Actionable Next Steps for Tech Nostalgia Hunters
- Check the drawers. If you find an old VX8500, do not just toss it in the trash. The lithium-ion batteries in these old sliders are prone to swelling (the "spicy pillow" effect). If the back cover is bulging, take it to a specialized recycler immediately.
- Data Recovery. If you want the grainy photos of your 2006 New Year's party, you’ll likely need a proprietary LG USB cable (the wide, flat one) and an old Windows XP or Windows 7 machine. Modern Windows 11 drivers rarely recognize these ancient CDMA handsets.
- Displaying. These phones are becoming "retro-tech" collectibles. Clean the "silk" finish with a very lightly damp microfiber cloth—avoid alcohol, as it can strip that specific matte coating and leave it sticky.

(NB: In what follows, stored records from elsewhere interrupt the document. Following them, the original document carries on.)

Within optB86b-vdW, a parallel bilayer of boron phosphide on WS2 in AbA Bc stacking (stacking listed bottom to top, anions in uppercase, layers strained to a common in-plane lattice constant) (remark: not checked against measurements) is found to have a computed electronic band gap of 0.86 eV.
SiF4 adsorbed on Si-terminated ZrSi2(021) (axes c < a < b) was studied in detailed balance with unit sticking on rev-vdW-DF2 (remark: this method missed its lab check on binding energies), where its log10(k_d/s⁻¹) for desorption at 200 °C equals 13.1, its log10(k_d/s⁻¹) for desorption at 300 °C equals 13.3 and its log10(k_d/s⁻¹) for desorption at 400 °C equals 13.4.
Ti(CH3CH(CH3)O)3 on the Al termination of Al3Ti(110) was studied in r2SCAN+rVV10//rev-vdW-DF2 (remark: the same calculation in rev-vdW-DF2 missed its lab check), where its formation energy relative to Ti(s), CH4(g), H2O(g) and H2(g) equals 1.03 eV.
adsorbed SiH3SiHSiH3 on Si-terminated tetragonal WSi2(112) was studied in rev-vdW-DF2, where its Bader charge on the adsorbate (net) equals 0.01 e, its Δφ on adsorption at 1.24 nm² per adsorbate equals -0.05 eV and its harmonic ν_max of the adsorbate equals 2147 1/cm.
Within transition-state theory on r2SCAN+rVV10, the reaction HfI4 → HfI3* + I* on clean (0001) surface of ruthenium (A = 1.01 nm², P = 10 Pa) (remark: this method missed its lab check on sticking probabilities; other bonds change too) is found to have an Arrhenius activation energy E_a with the adsorbed state as initial state, T = 250 °C of 0.09 eV, a log10(ν / s⁻¹) of the reaction out of the adsorbed state at 250 °C of 12.1, a common logarithm of the forward reaction rate coefficient (per second, from the adsorbed state) at 250 °C of 11.3, a log10 k_r (reverse reaction, k_r in s⁻¹) at 250 °C of 10.9 and a log10 of the site-normalised forward rate (s⁻¹) at 250 °C, reverse step neglected of 3.9.
the reaction CH2C(O)CHNCH2O* → CH2NCHC(CH2)O* + O* on Cu(111) was studied in harmonic transition-state theory on optB88-vdW//rev-vdW-DF2 (remark: the same calculation in rev-vdW-DF2 missed its lab check on barriers), where its log10 of the forward rate constant in s⁻¹ at 200 °C equals 3.6, its log10 of the forward rate constant in s⁻¹ at 300 °C equals 5.2, its log10 of the forward rate constant in s⁻¹ at 400 °C equals 6.3 and its log10 of the reverse reaction rate per site in s⁻¹ at unit coverages and 300 °C equals 10.7.
Within r2SCAN with half a core hole, an O atom (neighbours Zn at 1.97 Å (which has 4 O), Zn at 2.01 Å (3 O), Zn at 2.03 Å (4 O), In at 2.17 Å (6 O); 3.1 Å from the defect) at an O vacancy (charge 0; the missing O was bonded to 1 Ga and 2 Zn; nearest metals Ga at 1.5 Å, Zn at 1.6 Å, Zn at 2.0 Å, Zn at 3.5 Å and Zn at 3.6 Å) in amorphous In-Ga-Zn-O (In:Ga:Zn = 1:1:2) (smeared by 1 eV, energy axis anchored to the peak position measured for ZnO) (remark: not checked against measurements; a learned potential made the glass) is found to have a peak absorption cross section at the oxygen K edge (1st peak out of 4) of 1.12 Mb, a σ_peak (O K-edge, 2nd of 4 peaks) of 0.93 Mb, an O K-edge XAS peak height (absolute cross section, 3rd of 4 peaks) of 0.71 Mb and a peak absorption cross section σ_peak at the oxygen K edge (4th peak out of 4) of 0.41 Mb.
The band of the O-C stretch of CH3 bonded to O (mixed with the skeletal bend at Si bonded to C, two O and Si; 3 modes per cell) at the reacting site after the step Si-H* + Si(nPr)(OMe)3 → Si-Si(nPr)(OMe)2* + MeOH on H-terminated Si(100)-(2×1) (one H per dimer atom) (1.2 nm² surface cell) was studied in PBEsol (remark: not checked against measurements; the product may have lower forms; rough, from few k-points), where its infrared intensity per cell, sum of the two in-plane polarizations equals 590 km/mol.
Within ωB97M-V//ωB97X-D3(BJ), the gas-phase dissociation VO(OiPr)⁻ → VO + OiPr⁻ (remark: not checked against measurements) is found to have a 0 K dissociation energy of 3.62 eV.
Within ωB97M-V//ωB97X-D3(BJ), the dissociative attachment process e + TaCl4I → Cl⁻ + TaCl3I in the gas phase (remark: not checked against measurements) is found to have a thermodynamic threshold (T = 0 K) of -0.13 eV.
gaseous FeI2 (name: iron diiodide) was studied in r2SCAN-D4//ωB97X-D3(BJ) (remark: not checked against measurements; a ground state's spin is unsure), where its adiabatic ionization energy equals 8.63 eV.
a rearranged form of amorphous Si3N4 with F and NH, after replacing 3.4 N per nm² by 3 F each (1.16 nm² supercell) was studied in r2SCAN+rVV10 (remark: a rebuilt layer, which a real surface needn't reach; one patch of a glass that a learned potential made), where its q_Si from Bader analysis before modification, averaged over surface Si that will bond to 1 added F equals 3.22 e, its ⟨q_Bader⟩ after modification, surface Si coordinated by 1 added F equals 3.27 e, its avg. Si-N back bond length, surface before modification, intact bonds, surface Si with 1 added F equals 1.745 Å and its mean d(Si–N) of intact back bonds, post-modification, surface Si with 1 added F equals 1.751 Å.
Within r²SCAN, Ir substituting for Al at the metastable form of the coincidence interface of IrAl(110) with O-terminated α-quartz SiO2(0001) (one antisite atom per 1.27 nm², 10:6 coincidence of surface cells, 0° rotation, SiO2 strained by 1.4% and -0.6%) (remark: not checked against measurements; an idealized interface, with no sites tried inside the SiO2; the partner has distorted; the clean interface may be only metastable; the host has moments that may be an artifact) is found to have a segregation energy at the most stable site, relative to a substitutional site in bulk IrAl (negative = favorable segregation) of -1.31 eV.
Within rev-vdW-DF2, the surface reaction SiF_ad → F_ad + Si_ad on the Ni termination of δ-Ni2Si(100) (unit cell with b < a < c) (remark: not checked against measurements; the surface itself rearranges) is found to have a ΔE_r (each adsorbed species calculated separately) of 0.49 eV.
Within HSE06, a scandium substitutional on indium in zinc-blende InP (F-43m) (each chemical potential set to the energy per atom of the pure element) (remark: a hybrid suits this metal reservoir poorly; not checked against measurements) is found to have a defect formation energy with E_F halfway between the VBM and CBM of -1.46 eV, a lowest-formation-energy charge state at midgap of 0.00 e and a formation energy at the VBM for charge state 0 of -1.46 eV.
Within transition-state theory on rev-vdW-DF2//r2SCAN+rVV10, the reaction SiH(NMe2)3 → Si(NMe2)3* + H* (SiH(NMe2)3 = tris(dimethylamino)silane) at a full inhibitor layer of butanethiol (bound by BuSH → C4H9* + S* + ½ H2; 2.7 per nm²), less one molecule per cell, on bare W(110) (1.48 nm² cell, gas at 10 Pa) (remark: not checked against measurements; assumes that the H is carried off; the inhibitors move aside, over an unknown barrier; with estimated vibrations) is found to have a log₁₀ of the net reaction rate per surface site (s⁻¹) at 150 °C, side reactions ignored of 4.3, a log₁₀ of the net reaction rate per surface site (s⁻¹) at 250 °C, side reactions ignored of 4.3 and a log₁₀ of the net reaction rate per surface site (s⁻¹) at 350 °C, side reactions ignored of 4.2.
Within r2SCAN with semicore states, a Zn atom (bonded to 4 O at 1.87 to 2.09 Å) in In-Zn-O in the amorphous phase (In:Zn at. ratio 1:3) (quenched structure 1, no defects) (remark: such values missed their lab check; a learned potential made the glass; the sign means little, as η is near 1) is found to have a nuclear quadrupole coupling constant C_Q of ⁶⁷Zn of 21.4 MHz.
The 14 O atoms (those within 4 Å of the defect) at an O vacancy holding one H (charge -1; as H on metal; the missing O was bonded to 2 In and 1 Ga; nearest metals Ga at 1.8 Å, In at 1.8 Å, In at 2.0 Å, Ga at 3.2 Å and Ga at 3.2 Å) in amorphous In-Ga-Zn oxide (In:Ga:Zn = 1:3:2) was studied in r²SCAN (remark: not checked against measurements; a learned potential made the glass; it may ionize in a larger cell; metals trap two of the electrons, and in HSE06 such forms are almost never as stable as charge +1; without the cell's charged background, about 0.2 eV higher per unit of positive charge), where its mean initial-state chemical shift in O 1s binding energy with respect to the same sites in the defect-free host equals -0.08 eV.
4-atom Al cluster on the Pt(111) surface (most stable cluster geometry obtained, surface reaction not included) was studied in r2SCAN+rVV10 (remark: this method missed its lab check; a larger cell may hold a lower, longer shape; rests on an intact structure that is metastable against reacting with the surface; the program warned about an electronic state), where its island binding energy per atom with respect to well-separated adatoms (> 0 if bound) equals -0.12 eV, its adatom detachment energy (one atom, final state an isolated adatom) equals -0.20 eV, its energy per metal atom referenced to the bulk phase of the metal equals -1.42 eV, its cohesive energy per atom of the adsorbed cluster, including its bonding to the surface, vs. free atoms (positive = bound) equals 5.16 eV and its fragmentation energy into adsorbed clusters of 2 and 2 atoms equals -0.22 eV.
Br2 on the 0.25 ML fcc-O (2×2) precovered Ir(111) surface (adsorbed as the whole molecule, 0.98 per square nanometre) was studied in r2SCAN+rVV10 (remark: at best metastable, as a reacted form is lower in r2SCAN+rVV10), where its Bader charge on the adsorbate (net, positive for electron loss) equals -0.14 e and its change in surface work function due to the adsorbate equals 0.25 eV.
an isolated pair of neutral As and Bi atoms (lowest electronic state found, head-on collision, by centre-of-mass energy) was studied in scalar-relativistic LDA (remark: not checked against measurements), where its r_min at 300 eV equals 0.947 Å, its r_min at 1000 eV equals 0.703 Å and its r_min at 3000 eV equals 0.513 Å.
Within r2SCAN+rVV10//rev-vdW-DF2, the reaction cyclo[CH(O)CHCHCHCH]* → (Cp)* + O* on Mo(111) (remark: the same calculation in rev-vdW-DF2 missed its lab check) is found to have a forward barrier E_a,fwd, referenced to the adsorbed reactant of 0.24 eV.
An O atom (in C5H8O2; bonded to C, and to Si of the surface) of reacted acetylacetone (enol) (turned into C6H11O2 (with CH3 from the slab, on Si)) on a-SiO2 (4.1 Si-CH3/nm²) (surface coverage 0.69 nm⁻²) was studied in HSE06 ΔSCF on r2SCAN+rVV10 geometries (remark: its lab check passed, but had no case like this; one small patch, and a learned potential made the glass; other products may be lower), where its O 1s core ionization energy (relative to the vacuum level of the surface with no adsorbate, calibrated using one experimental peak) equals 537.54 eV and its O 1s chemical shift referenced to the substrate's own O 1s line equals 0.26 eV.
one Y atom on free-standing pristine monolayer InSe (at its deepest site) was studied in r2SCAN+rVV10 (remark: a lower state that displaces an atom of the sheet isn't counted), where its out-of-plane distance from the centre plane of the sheet equals 0.99 Å, its atoms-in-molecules (AIM) charge on Y equals 1.85 e, its minimum Y–Se distance equals 2.75 Å and its minimum Y–In distance equals 3.03 Å.
An O atom (bonded to 3 In and 1 Zn; 3.93 Å from the defect) at an O vacancy (charge +2; the missing O was bonded to 4 In; nearest metals In at 2.2 Å, In at 2.5 Å, In at 2.6 Å, In at 2.6 Å and In at 3.7 Å) in amorphous In-Ga-Zn-O (In:Ga:Zn = 10:1:1) was studied in r²SCAN (remark: such values missed their lab check; a learned potential made the glass), where its C_Q(¹⁷O) equals 3.54 MHz and its EFG asymmetry parameter η equals 0.29.
Within LDA, wurtzite Al0.75Sc0.25N with Si on 4.17% of the cation sites and C on 4.17% of the anion sites (stress-free, one quasi-random Al34Sc12Si2C2N46 cell, single domain) (remark: not checked against measurements) is found to have a piezoelectric coefficient e33 of 2.68 C/m², a piezoelectric coefficient e31 of -0.81 C/m², a piezoelectric coefficient e15 of -0.28 C/m² and an e31,f of -2.44 C/m².
Within r2SCAN+rVV10, the P21/c monoclinic phase of ZrO2 with Fe dopants at 18.8% of cation sites and charge-neutralizing O vacancies at 4.69% of sites (stress-free, Zr26Fe6O61 SQS supercell, one configuration) (remark: an electronic state is unsure) is found to have a Q_Bader(Fe), mean of 1.86 e, a Q_Bader(Zr), mean of 2.67 e and a Q_Bader(O), mean of -1.32 e.
Within HSE06, the silicon-vacancy pair (Si_C–V_C) in 4H-SiC (4H polytype, charge +1, spin 1/2, on the quasi-cubic site of C and the quasi-cubic site of C, about C1 symmetry, nucleus: C with 4 Si at 1.86 to 1.91 Å, 4.96 Å from the atom with the most spin) is found to have a ¹³C isotropic hyperfine parameter a_iso of 27.6 MHz, a ¹³C anisotropic hyperfine parameter b (A∥ = a + 2b) of 4.32 MHz, a spin density integrated over the atom's Voronoi cell of 0.042 electrons, a s contribution to the site's PAW-sphere spin magnetisation of 0.004 electrons and a PAW-sphere p spin population of the atom of 0.023 electrons.
the gas-phase reaction CH3CH2CH2CH2CH3 → CH3CH2CH2CH2 + CH3 was studied in optB88-vdW//PBE0-D3(BJ) (remark: not checked against measurements), where its molar enthalpy of reaction at 298 K equals 358.1 kJ mol⁻¹.
the aqueous cleavage of the Zr-O bond of Zr(OH)2F-OZr(OH)3 (a cluster model of ZrO2) by HF (3 further explicit waters, etchant at 1 mol/L, a path on which the metal first binds the new group) was studied in ωB97M-V/C-PCM//B3LYP-D4 (remark: this method missed its lab check; another path, with a much lower barrier, may be taken instead; the metal has fewer neighbors than in many solids, so may react far more easily than its film; the metal may hold too few waters; ωB97M-V's barriers on metals are below measured ones; forms with a further bridge, which can be much lower, were left out), where its ΔG‡(25 °C, largest rise from reactants or any earlier minimum) equals 17.9 kJ mol⁻¹ and its log10 of the reaction rate per bond in 1/s from the Eyring equation at 25 °C with 1 M etchant equals 9.7.
Within r2SCAN+rVV10, polar o-HfO2 with 6.25% of the cations replaced by Ce ((001)-oriented film at +1% biaxial strain, single Hf30Ce2O64 special quasirandom structure) is found to have an effective coordination number of Ce of 6.7, an average first-shell bond length of Ce of 2.270 Å, an effective coordination number of Hf of 6.7, an average first-shell bond length of Hf of 2.141 Å, an effective coordination number of O of 3.4 and an average first-shell bond length of O of 2.146 Å.
Within LAK on r2SCAN geometries, an O atom (bonded to 1 In and 2 Zn at 1.88 to 2.10 Å) in In-Zn-O in the amorphous phase (In:Zn at. ratio 2:1) (quenched structure 1, no defects) (remark: such values missed their lab check; a learned potential made the glass) is found to have a C_Q(¹⁷O) of 3.79 MHz.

- Research the "New" Chocolate. If you love the aesthetic, look up the LG BL40. It was the "New Chocolate" released in 2009 with a 21:9 aspect ratio. It’s arguably one of the most beautiful phones ever made, even if it was a total failure commercially.
The era of the specialized "music phone" is over, replaced by the god-device in your pocket. But the LG Chocolate was the first time many of us felt like our phone was more than just a tool. It was a toy, a fashion statement, and a sign that the world was getting a lot faster, one red-glowing button at least.